NAS algorithms typically require huge computational resources and therefore, applying them in a scalable manner in production is extremely challenging and expensive. Deci’s, AutoNAC brings into play a new, fast and compute efficient generation of NAS algorithms allowing it to operate cost effectively and at scale. The AutoNAC engine is hardware and data aware and considers all the components in the inference stack, including compilers and quantization.
Quantization refers to the process of reducing the numerical representation (bit-width) of weights and activations, and can be used to speed up runtime if it is supported by the underlying hardware. With Deci you can easily qunatize your models to FP16 or INT8 while preserving your models accuracy.

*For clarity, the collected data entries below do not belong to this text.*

Task: estimate the GFN1-xTB (tight binding) result for ordered PbSe₀.₅Te₀.₅ (space group Pmc2₁) (+3% biaxial strain in the (100) plane, other dimensions held).
Answer: ΔE vs. the undeformed cell 12.41 meV atom⁻¹ and average of the two in-plane principal stresses (tension taken as positive) 2.014 GPa

Task: estimate the PBE result for VWSi₄ (vanadium tungsten silicide) (space group C2/m).
Answer: volume per atom 13.3 Å³/atom

Q: What does HSE06@PBE give for WMoS₂Se₂ (space group P6̄m2) (-1% biaxial strain in the (0001) plane)?
A: The calculated band-gap energy is 1.28 eV.
In the lab, WMoS2Se2 (alloy, P63/mmc) shows an optical gap of 1.74 eV (nanostructure, UV-Vis absorbance).

Task: estimate the PET-MAD-S 1.6 (machine-learned potential) result for NbMo₃N₄ (niobium molybdenum nitride) (space group P6̄m2) (remark: without LO-TO splitting).
Answer: highest-frequency Γ mode without LO–TO splitting 621 1/cm

Task: estimate the PET-OMat-S (machine-learned potential) result for the Lu-Mn-Ni-In compound LuMnNi₄In₂ (space group R3̄m).
Answer: formation energy -0.24 eV atom⁻¹

Task: estimate the PBE result for Sn₃P₄ (tin phosphide) (space group P6₃/m).
Answer: modulus of rigidity (Hill average) 13.66 GPa, E_VRH 36.73 GPa, second-order elastic constant C11 55.16 GPa, second-order elastic constant C12 34.44 GPa, second-order elastic constant C13 24.80 GPa and second-order elastic constant C33 77.20 GPa

Task: estimate the LDA result for BaAl₂ZrO₆ (barium aluminum zirconium oxide) (space group P4/mmm).
Answer: hole effective mass mh* harmonically averaged over directions 1.900 mₑ

Q: What does LDA give for Pb₅SSeTe₃ (space group I4mm) (-0.8% uniaxial strain along [001])?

The essential runtime components include drivers and compilers. Drivers implement neural network layers and primitives typically found within deep learning frameworks, such as TensorFlow(Keras), Pytorch, MXNet, and Cafe. These drivers must be programmed and tailored for each specific target hardware device.
Deep neural networks (DNNs) are represented as directed acyclic graphs (DAGs), called computation graphs. A compiler optimizes the DNN graph and then generates optimized code for a target hardware. The main techniques used by compilers are vertical and horizontal operator fusion, caching tricks, and memory reuse across threads. There are many compilers around and the more popular ones are NVIDIA’s Tensor-RT (TRT) and Intel’s OpenVino. With Deci you can automate the compilation of your models for your target inference hardware.
Inference hardware devices for neural networks have many forms and characteristics. Among the important factors are parallelism, shared memory size, virtual memory efficacy, and power consumption. These factors crucially affect the runtime of a given neural network. No less important is the maturity of the supporting software stack and the existence of a community of developers. Therefore, selecting the right model architecture for your target inference device is key for ensuring good performance. With Deci, you can easily benchmark and compare various models on different devices using our online hardware fleet to gain visibility into the potential performance and make data driven decisions.